(Bloomberg) -- Austria exported more energy than it imported for the first time in two decades, with steady natural gas flows from Russia and lower power consumption giving a boost to state-owned companies. 

The data underscores the uneven impact of the energy crisis triggered by Russia’s invasion of Ukraine. Even as electricity and gas price shocks forced consumers to reduce consumption, companies including OMV AG and Verbund AG profited by exporting more energy to Austria’s neighbors.

OMV reported Thursday that Russia delivered all the agreed gas volumes under a long-term contract with Gazprom running to 2040. The company purchased 5.3 terawatt hours a month of the fuel in the final quarter of last year. Overall, Austria imported almost twice the volume of gas its economy required, allowing traders to sell just over 90 terawatt hours of the fuel abroad.  

Read More: Russian Gas Glut Shows Austria Still in Kremlin’s Energy Orbit

The power sector was similar, where state-controlled Verbund AG is the country’s most-valuable company. Electricity consumption fell 5.3%, even as cheap hydro-power generation surged more than fifth over the year before. 

That allowed Austria to transmit more electricity abroad than it imported for the first time since 2003, according to E-Control. Power exports rose nearly 9% to 21.62 terawatt hours against imports that tumbled 25% to 21.55 terawatt hours, according to the regulator. 
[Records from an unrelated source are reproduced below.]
Calculated properties

r2SCAN meta-GGA gives RuRhGaSi (No. 216) a Bader volume averaged over Ru sites of 15.7 Å^3, a Bader volume averaged over Rh sites of 15.5 Å^3, a Bader volume averaged over Ga sites of 10.1 Å^3 and a Bader volume averaged over Si sites of 10.7 Å^3.
r2SCAN meta-GGA gives CoNiIr2 (C2/m) a Bader volume averaged over Co sites of 10.1 Å^3, a Bader volume averaged over Ni sites of 10.4 Å^3 and a Bader volume averaged over Ir sites of 15.3 Å^3.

DFT results

Formula & Space group & System & Method & Calculated smallest direct gap [eV] \\
\hline
cubic Cu$_{3}$La$_{3}$Sb$_{4}$ & I$\bar{4}$3d, no. 220 & ε$_{biax}$ = +0.75% in the (110) plane & PBEsol & 0.272 \\
monoclinic C$_{2}$Cl$_{6}$Zn & P2$_{1}$/c, no. 14 & P = 2 GPa & HSE06+D3 & 4.832 \\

Calculated properties

* ThBN (Cmcm): r2SCAN+rVV10 energy relative to the most stable decomposition products -7 meV/atom, density of states at the Fermi energy 0.26 per eV per atom
* CsClF$_2$ (Pnma, no. 62): HSE06, of the electrons alone, at long wavelengths birefringence Δn 0.140, refractive index (RI) 1.486
* P$_2$S (P3$_1$21, no. 152): optB86b-vdW D$_{calc}$ 2.23 g/cm³, energy relative to the most stable decomposition products 136 meV/atom
* Ni$_2$La$_2$I (P2$_1$/m, no. 11): phonons alone in r2SCAN, at 300 K electron mean free path at room temperature 2.7 nm
* CaCdTi2O6 (R3): r2SCAN formation energy per atom -2.97 eV/atom
* Cu$_2$KS$_2$ (Pnnm, no. 58): r2SCAN, from the optical spectrum plasma frequency of the conduction electrons 1.95 eV
* SnCsF$_3$ (R3c, no. 161): r2SCAN volume per atom 23.3 Å³/atom; vs experiment: SnCsF3 (P21/c): volume = 22.72 Å³/atom (296 K, diffraction)
* AcNaS$_2$ (I4$_1$/amd, no. 141): r2SCAN+rVV10 formation energy per atom -2.11 eV/atom
* AlAg$_2$Ti$_2$ (I4/mmm, no. 139): r2SCAN formation energy per atom -0.08 eV/atom
* Ga$_2$SrO$_4$ (Cmcm, no. 63): r2SCAN volume per atom 11.1 Å³/atom; vs experiment: Ga2SrO4 (P21/c): volume = 14.42 Å³/atom (diffraction)
* TiReTc (Cmcm), wavelength: 633, thickness: 10: PBEsol b* -1, CIE 1976 a,b chroma 2, solar-weighted absorptance of a planar surface 38 %, daylight transmittance at a film thickness of 10 nm 11 %, width of the photon-energy range with indefinite permittivity 0.00 eV, difference in %R between polarizations (λ = 633 nm) 1 points
* 3R delafossite CuYO$_2$, temperature: 300, grain: 20, mass of: Cu, mass: 23.0: Boltzmann equation in r2SCAN, with Cu's mass set to 23 r2SCAN Boltzmann-transport lattice thermal conductivity κ$_{lat}$ at room temperature, averaged over x, y and z, with the mass of one element artificially changed 22.20 W/(m K), largest principal value of the r2SCAN BTE lattice thermal conductivity tensor at room temperature with the mass of one element artificially altered 24.50 W/(m K), smallest principal component of the lattice thermal conductivity tensor at room temperature from the Boltzmann transport equation with r²SCAN and a modified mass for one element 21.05 W/(m K), ratio of maximum to minimum directional lattice thermal conductivity at room temperature from the Boltzmann transport equation with r2SCAN and an altered atomic mass for one element 1.16, r2SCAN BTE isotope-pure κ$_{ph}$ at room temperature, averaged over directions, with one element assigned a different mass 22.28 W/(m K), mean fractional linewidth ⟨Γ/ω⟩ at room temperature from the phonon BTE (r2SCAN, one element assigned a different mass) 1.6 %
* ZnSrNa$_2$Sb$_2$ (P2$_1$/m, no. 11): r2SCAN formation energy per atom -0.73 eV/atom
* Fe3AuN (Pm-3m): phonons alone in PBEsol, with the spins held in order, at 300 K resistivity due to electron-phonon scattering at room temperature 32.95 μΩ cm, mean free path of conduction electrons at room temperature limited by lattice vibrations alone 9.2 nm
* SrPtSb-type PtBaAs: r2SCAN+rVV10 volume per atom 25.6 Å³/atom
* AuMgLiSb (F$\bar{4}$3m, no. 216): r2SCAN magnetic moment per atom 0.00 μB/atom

Hf2PbC (P63/mmc), +0.75% biaxial strain in the (0001) plane by N12 -> calculated band gap 0.0 eV
NiCrF₆ (R3̄, no. 148), in the NiMoF₆ lattice by HSE06 hybrid DFT -> calculated band gap 2.8 eV
Rb₂K₃NaO₂Te (Pmm2, no. 25) by HSE06 hybrid DFT -> calculated band gap 1.7 eV
SrRuP (P4/nmm, no. 129), biaxial ε_∥ = -1.6%, (001) plane by LDA+SOC -> calculated band gap 0.0 eV
Pt₃Se₄Te₂ (P3m1, no. 156) by MN15-L -> calculated band gap 0.0 eV
HgZnTe₂ (I4̄2d, no. 122), pressure: 4.5 GPa by HISS -> calculated band gap 1.7 eV
CaTi2Se5 (C2) by HSE06 hybrid DFT (remark: doubtful) -> calculated band gap 0.5 eV
BaAg₂GaSn (Imm2, no. 44) by HSE06 hybrid DFT -> calculated band gap 0.0 eV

Computed values

compound, symmetry, case, method, remark, calculated band-gap energy [eV], experiment
Cs2VI3F, Immm, +3% uniaxial strain along [010], HISS, -, 4.00, -
Sc₂SiGe, Amm2, -, HSE06, -, 0.00, -
SrCa₃Sn₂O₈, Pm, -, r2SCAN0, -, 5.60, -
white tin (tin), -, -3.6% strain applied along the [100] axis, HSE12s, -, 0.00, "unstrained Sn (I41/amd): band gap 0 eV (a metal, no gap)"
zinc hexafluorostannate (ZnSnF₆), R3̄, -, M06-2X, -, 7.95, -
YO₂, C2/m, -, MS0, -, 4.69, -
indium monotelluride (InTe), Fmm2, -, optPBE-vdW, -, 0.16, "InTe (tetragonal TlSe-type, I4/mcm): band gap 0.4 eV (77 K, scanning tunnelling spectroscopy)"
GaAl₂N₃, P31m, -, PBEsol, -, 3.31, "GaAl2N3 (alloy, P63mc): band gap 4.87 eV (film, optical transmittance and reflectance)"
vanadium phosphide (VP), I4₁md, -, r2SCAN, -, 0.00, -
Ti₃NbMoSi₃, P4mm, -, HSE12s, -, 0.00, -
hafnia (HfO₂), P4₂/nmc, -, HSE06, -, 6.36, HfO2 (phase not stated): band gap 6.0 eV (gate oxide)
Sr2Ru4SiGe3, Amm2, -, HISS, -, 0.00, -
BiGaO3, Cm, at 12 GPa, mTASK, doubtful: the cell may not be fully relaxed, 3.28, -
inverse perovskite Sr₃SnO, -, -1.6% strain applied along the [001] axis, HSE12, -, 0.23, -
cadmium cyanamide (CdCN₂), I4̄2d, +0.75% (100) biaxial strain, HISS, -, 4.46, -
VTa2Nb2, P-1, -, HISS, -, 0.00, -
Computed values

We ran DFT-PBEsol on F-doped Σ11 (332)[1-10] symmetric tilt grain boundary in bcc Mo (areal solute density 1/0.93 nm⁻²) (remark: the same calculation in r2SCAN missed its lab check) and found that its segregation energy at the most stable site, relative to a substitutional site in bulk Mo (negative = favorable segregation) is -2.29 eV.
First-principles data

With optB86b-vdW, we obtain for cubic TiAgCu₄ in F-43m, No. 216 a density of states within about 0.4 eV of the Fermi energy of 0.625 states/eV per atom.

Calculations on tetragonal Ag₂CuSbSe₄ in I-42m, No. 121 with PBEsol yield a density of states within about 0.4 eV of the Fermi energy of 0.414 states/eV per atom.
Computed values

Ga$_2$AlAsTe$_3$ (Cm, No. 8), (001) facet, top layer half a plane of Ga, then Te, from the bulk band edges by r²SCAN+rVV10 => ionisation energy 5.09 eV
Sr$_4$SnO$_6$ (strontium tin oxide) (R$\bar{3}$c, No. 167), (02$\bar{2}$1) facet, top layer O (out of Sr$_2$O$_2$), then O and Sr, from the bulk band edges by HSE06 hybrid DFT => ionisation energy 6.00 eV
montroydite (HgO) (Pnma, No. 62), (011) facet, top layer O, then 2 Hg, from the bulk band edges by r²SCAN+rVV10 => ionisation energy 6.53 eV
Cu$_2$ZnSiTe$_2$S$_2$ (C2, No. 5), (001) facet, top layer half a plane of Zn, then Te, from the bulk band edges by r2SCAN meta-GGA => ionisation energy 5.01 eV
marinite Li$_2$Mn(SO$_4$)$_2$, (011) facet, top layer O, then Li, O, S and O, from the bulk band edges by HSE06 hybrid DFT => ionisation energy 7.99 eV
La$_3$NS$_3$ (Pnma, No. 62), (100) facet, top layer LaS, then S, from the bulk band edges by HSE06 hybrid DFT => ionisation energy 5.20 eV
BaSr2O3 (P-3m1), (10-12) surface, ending in BaSr2O3 over BaSr2O3, from the bulk band edges by HSE06 hybrid DFT => ionisation energy 4.43 eV
NaInO$_2$ (sodium indium oxide) (R$\bar{3}$m, No. 166), (0001) facet, top layer half a plane of Na, then O, from the bulk band edges by HSE06 hybrid DFT => ionisation energy 3.24 eV
AuGaO$_2$ (gold gallium oxide) (R$\bar{3}$m, No. 166), (01$\bar{1}$5) facet, top layer half a plane of Au, then O, from the bulk band edges by HSE06 hybrid DFT => ionisation energy 5.23 eV
Sr2V2O7 (P-1), (001) surface, ending in O over O and SrO, from the bulk band edges by HSE06 hybrid DFT => ionisation energy 7.42 eV
Be2Si2As3P (C2), (11-1) surface, ending in BeSiAsP over BeAs, from the bulk band edges by r2SCAN meta-GGA => ionisation energy 5.38 eV
MoSbOF$_9$ (P2$_1$/c, No. 14), (10$\bar{1}$) facet, top layer O, then F, F (out of SbF$_2$), Mo, 2 F, F, F, F, F, O, SbF (out of SbF$_2$), F, SbF$_2$ and Mo, from the bulk band edges by r²SCAN+rVV10 => ionisation energy 9.77 eV
normal spinel MgGa$_2$O$_4$, (110) facet, top layer half a plane of O, then half a plane of Ga, half a plane of O and MgGaO$_2$, from the bulk band edges by HSE06 hybrid DFT => ionisation energy 8.29 eV
SnSe$_2$ (tin selenide) (R$\bar{3}$m, No. 166), (01$\bar{1}$8) facet, top layer Se (out of SnSe$_2$), then SnSe (out of SnSe$_2$) and SnSe$_2$, from the bulk band edges by HSE06 hybrid DFT => ionisation energy 6.81 eV
As2Te3O11 (P-1), (010) surface, ending in O (out of AsTeO) over O, O, AsTe (out of AsTeO) and O, from the bulk band edges by r²SCAN+rVV10 => ionisation energy 7.54 eV
Gd$_4$Al$_4$O$_{11}$ (gadolinium aluminum oxide) (Pm, No. 6), (010) facet, top layer half a plane of Gd$_2$O, then 2 O, from the bulk band edges by HSE06 hybrid DFT => ionisation energy 2.53 eV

Soaring profits at both OMV and Verbund have been subject to windfall taxes that the government extended until the end of 2024. Even with the levy, OMV announced Wednesday it would pay investors a dividend more than 50% higher than expected. Verbund, which raised its profit forecast in November, reports full-year earnings next month. 

(Updates details on power trades in the fifth paragraph. An earlier version of this story was corrected to clarify clarify power exports versus imports instead of consumption in the first and fourth paragraphs.)